As 2017 closes out securing another record year for the market, Wall Street remains conflicted over this year’s prospects. At large, while the bears are forecasting an inevitable “market correction,” bulls expect economic drivers, most notably the newly passed GOP tax bill, to send the market past its already nine year run.
The GOP tax overhaul is set to most benefit industries such as financials, retail, healthcare and transportation, as well as companies that currently have a high tax rate. This is a large part of the reason why some of America’s biggest tech titans, who already enjoy a low corporate tax rate, saw an outflow of cash in the last part of 2017. However, companies like Apple Inc. and Microsoft Corp., who store massive amounts of cash overseas to avoid the 35% rate, could gain on billions in freed up savings for spending on things like share buybacks and strategic M&A.
At the same time however, analysts at Bernstein warn investors that the tax plan may actually end up lifting the rate for major tech providers, specifically those offering software and services. International Business Machines Corp, for example could see its normalized tax rate rise from just 15% to closer to 20% or higher, wrote analysts Toni Sacconaghi and Daniel Chen.
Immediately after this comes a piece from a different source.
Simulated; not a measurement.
{"formula": "LaGaTe2", "space_group": "P2_1/m", "property": "doping limits", "method": {"name": "r²SCAN+rVV10 supercells of the charged native defects, at one k-point, corrected for their size, and set against HSE06's band edges", "program": "VASP 6.6.1, with our DFT code for the band edges and the permittivity, and pydefect 0.10.1 for the correction", "known_error": "Where two crystals' limits differed by 0.75 eV or more, the one with the lower value had reached the higher measured carrier density in 26 of 26 p-type pairs, mostly against three oxides, and 36 of 47 n-type ones, and in wide gaps the limits can be too hopeful by 0.7 eV or more."}, "notes": ["A limit is the Fermi level at which the first of these native defects costs nothing, and says nothing of whether a dopant dissolves or is shallow.", "The remaining notes are on the crystal's structure and ground state.", "The gap in r²SCAN+rVV10 is typically 20 to 30% too narrow, by our tests."], "caution": "Some of these results are doubtful; see the notes after them.", "values": {"host_band_gap_eV": 1.52, "p_type_limit_above_valence_band_eV": null, "n_type_limit_below_conduction_band_eV": 0.49, "growth_for_these_limits": "the only one that competing phases leave"}, "structure": {"cell": {"a": 6.293, "b": 4.503, "c": 8.839, "beta": 110.32}, "sites": [["La", "2e", 0.1359, 0.25, 0.2919], ["Ga", "2e", 0.2663, 0.25, 0.8125], ["Te", "2e", 0.7043, 0.25, 0.4207], ["Te", "2e", 0.7241, 0.25, 0.9306]], "relaxed_in": "r²SCAN+rVV10", "starting_structure": "a calculated one from the Alexandria database"}, "ground_state": {"method": "r²SCAN+rVV10", "program": "our DFT code", "energy_above_hull_meV_per_atom": 23, "magnetic_order": "none"}, "notes_on_the_results": {"notes": ["The limits are from vacancies of La, Ga and Te; interstitial La, Ga and Te; the antisites La on Ga, La on Te, Ga on La, Ga on Te, Te on La and Te on Ga. Net charges are in brackets, with any spin. The elements' usual charges are no guide here, so each is taken with its electrons paired at growing charges of both signs, up to one that is too great for it, and beyond 4 only as far as its ions' full charges lead. One that involves only La keeps its usual charge, though. Unpaired electrons are tried where one of those states has a level for them. A listed state needn't be the defect's stable one anywhere in the gap, and at a high charge may include carriers that the host traps beside it. A defect that rebuilds its bonds in a way that wasn't calculated may cost less, which would make a limit too hopeful. The supercell has 48 atoms, and its images lie 11.0 Å apart. There, at one mean-value k-point, away from Γ, VASP relaxed 163 defect structures with PBEsol, and then, with r²SCAN+rVV10, each defect's best at each charge that it held. A relaxation stops, often at its first step in the second functional, once it is predicted to gain under 4 meV more in the first or 8 meV in the second, and that gain is counted. One that runs out of steps may have up to 50 meV left. The size correction (after Kumagai and Oba) uses a static permittivity of 20 to 39 by axis.", "Aligned by the mean electrostatic potential, HSE06's valence-band top lies 0.10 eV below r²SCAN+rVV10's, and its conduction-band bottom 0.15 eV above r²SCAN+rVV10's, whose gap is 1.27 eV with the supercell's settings. These values leave out spin–orbit coupling, which narrows the ground state's gap by 0.06 eV. The chemical potentials are bounded by the crystal's competing phases, calculated in our DFT code with r²SCAN+rVV10 at 0 K. Any lower form of its own formula is ignored. These energies put the crystal 23 meV per atom above its competing phases of other formulas, which is within the functional's error, so it is taken as level with them, which narrows the chemical potentials' range or fixes them.", "p-type limit: not settled, since the whole cell rearranged around Ga on La (4+), which might pin first. The structures that did settle put it at −0.17 eV or more, counted from the valence-band top into the gap. Only with the Fermi level at that value would La on Ga (2+) and interstitial Ga (3+) cost nothing. This is with chemical potentials, counted from the elements at 0 K, of −3.46 eV for La, 0.00 eV for Ga and −0.83 eV for Te, in equilibrium with elemental Ga, solid GaTe from the Materials Project and solid La₂Te₃ (structure by analogy). The limit depends on how stable solid La₂Te₃ really is, for which only a predicted structure was used.", "In that growth, with the Fermi level at the valence-band top, the formation energies, in the order in which the donors would pin it, are 0.34 eV for La on Ga (2+), 0.52 eV for interstitial Ga (3+), 0.71 eV for Ga on Te (3+), 0.54 eV for interstitial Ga (2+, spin 1/2), 1.80 eV for the Te vacancy (4+), 2.33 eV for La on Te (5+), 1.01 eV for the Te vacancy (2+), 2.44 eV for La on Te (4+, spin 1/2), 1.25 eV for Ga on Te (2+, spin 1/2), 2.25 eV for interstitial La (3+), 3.00 eV for interstitial Te (4+), 2.34 eV for Te on Ga (3+), 1.85 eV for Ga on La (2+), 3.05 eV for La on Te (3+, spin 1), 3.13 eV for Te on La (3+), 3.23 eV for interstitial Te (3+, spin 1/2), 2.18 eV for Te on Ga (2+, spin 1/2), 1.26 eV for interstitial Ga (+), 1.30 eV for La on Ga (+, spin 1/2), 2.87 eV for Te on La (2+, spin 1/2), 3.05 eV for interstitial Te (2+), 3.36 eV for interstitial La (2+, spin 1/2), 1.70 eV for Ga on Te (+), 1.76 eV for the Te vacancy (+, spin 1/2), 3.82 eV for La on Te (2+, spin 1/2), 2.41 eV for Te on Ga (+), 3.11 eV for Te on La (+), 3.90 eV for interstitial Te (+, spin 1/2) and 4.66 eV for La on Te (+, spin 1). Where a defect costs more at a greater charge, by these energies it never takes that charge with the Fermi level in the gap. La on Ga (2+) has 7 Te at 3.06 to 3.67 Å and 2 La at 3.67 Å, where Ga had 5 Te at 2.70 to 3.18 Å and 2 La at 3.27 Å.", "n-type limit: 0.49 eV, counted from the conduction-band bottom into the gap. With the Fermi level there, the Ga vacancy (−) costs nothing. This is in the same growth.", "In that growth, with the Fermi level at the conduction-band bottom, the formation energies, in the order in which the acceptors would pin it, are −0.49 eV for the Ga vacancy (−), −0.99 eV for the La vacancy (3−), −0.36 eV for Ga on La (2−), 0.31 eV for Ga on Te (3−), 0.31 eV for the La vacancy (2−, spin 1/2), 1.19 eV for Te on La (5−), 0.95 eV for Te on Ga (3−), 1.33 eV for Te on La (4−, spin 1/2), 0.78 eV for Ga on Te (2−, spin 1/2), 1.59 eV for the Te vacancy (4−), 1.52 eV for the Te vacancy (3−, spin 1/2), 1.60 eV for Te on La (3−), 1.39 eV for Te on Ga (2−, spin 1/2), 2.67 eV for interstitial Ga (3−), 0.91 eV for Ga on La (−, spin 1/2), 2.15 eV for Te on La (2−, spin 1/2), 2.27 eV for the Te vacancy (2−), 2.51 eV for interstitial Ga (2−, spin 1/2), 1.40 eV for Ga on Te (−, spin 1), 3.50 eV for interstitial Te (2−), 1.81 eV for Te on Ga (−), 6.30 eV for La on Te (3−), 2.22 eV for the Te vacancy (−, spin 1/2), 2.31 eV for interstitial Ga (−), 2.72 eV for Te on La (−), 5.79 eV for La on Te (2−, spin 1/2), 4.00 eV for interstitial Te (−, spin 1/2) and 5.61 eV for La on Te (−, spin 1). Where a defect costs more at a greater charge, by these energies it never takes that charge with the Fermi level in the gap. Around the Ga vacancy (−), its 5 nearest Te (at first 2.70 to 3.18 Å away) move by under 0.05 Å on average, and its 2 nearest La (at first 3.27 Å away) move about 0.05 Å outwards.", "The Ga vacancy (+), the Te vacancy (3+), La on Ga (4+), La on Ga (3+), Ga on La (3+), Ga on La (+), Ga on Te (5+) and Ga on Te (4+) are left out, since each doesn't hold that charge here, and takes electrons from the valence band or from distant atoms. The Ga vacancy (3−), the Ga vacancy (2−), interstitial Te (4−), interstitial Te (3−), La on Ga (2−), La on Ga (−), Ga on La (4−), Ga on La (3−), Te on Ga (5−) and Te on Ga (4−) are left out, since each doesn't hold that charge here, and gives electrons to the conduction band or to distant atoms. Whether a defect holds a charge was tested only in PBEsol or r²SCAN, so a state that is left out might be held with the Fermi level between r²SCAN's band edge and HSE06's. A hole or an electron in a wide orbital that is made of a band's own states is taken to move with that band's edge from r²SCAN to HSE06. The formation energies above include that change, which is 0.19 eV for the Te vacancy (4+), 0.15 eV for interstitial La (2+, spin 1/2), 0.10 eV for interstitial Te (3+, spin 1/2), 0.19 eV for Te on La (3+), 0.10 eV for Te on La (2+, spin 1/2), 0.19 eV for Te on Ga (3+), 0.10 eV for the La vacancy (2−, spin 1/2), 0.30 eV for interstitial Ga (3−), 0.15 eV for interstitial Ga (2−, spin 1/2), 0.60 eV for La on Te (3−), 0.15 eV for La on Te (2−, spin 1/2) and 0.10 eV for Ga on La (−, spin 1/2)."]}, "run_times": {"this_property": ["Our DFT code, r²SCAN single point, 2 runs (8 atoms): 6 s (36 k-points) and 18 s (160 k-points) on 4 vCPUs (Intel Xeon).", "Our DFT code, r²SCAN single point with band energies, 4 runs (8 atoms, 36 k-points): from 8 s (bands at 20 k-points) to 18 s (bands at 110 k-points) on 4 vCPUs, summing to 52 s.", "Our DFT code, r²SCAN single point with band energies (8 atoms, 36 k-points, bands at 46 k-points): 5 s on 16 vCPUs (AMD EPYC).", "Our DFT code, HSE06 single point with band energies (8 atoms, 72 k-points, bands at 6 k-points): 4.0 min on 16 vCPUs (Intel Xeon).", "Our DFT code, r²SCAN single point with band energies (8 atoms, 96 k-points, bands at 4 k-points): 7 s on 4 vCPUs (AMD EPYC 9R45).", "Our DFT code, r²SCAN DFPT Γ-point phonons, permittivity and Born charges with their ground state (8 atoms, 96 k-points, 288-point k-mesh for the density and further k-points of its own for the field's response): 99 s on 16 vCPUs (AMD EPYC).", "pydefect, finite-size charge corrections, 230 runs: 2 to 4 s each on 4 vCPUs, summing to 11 min.", "Its runs, timed or not, include those on the perfect crystal, and any on an element, but not those behind its hull of competing phases."]}}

They added that the legacy tech titan may be forced to make a one-time accounting charge due to a write down of deferred tax assets.
Ultimately, the Tax Cuts and Jobs Act, which slashes the corporate tax rate by 14% to 21%, may seem like a big win for all, but a look closer may not be so exciting for select groups of tech companies.
“Tech has the lowest effective tax rate of any sector [24%] and would benefit the least under the various proposals,” wrote Goldman Sachs right before the bill passed. “Although Tech has the highest expected sales growth and profit margins, it also has the highest risk from tax reform, valuation and government regulation.”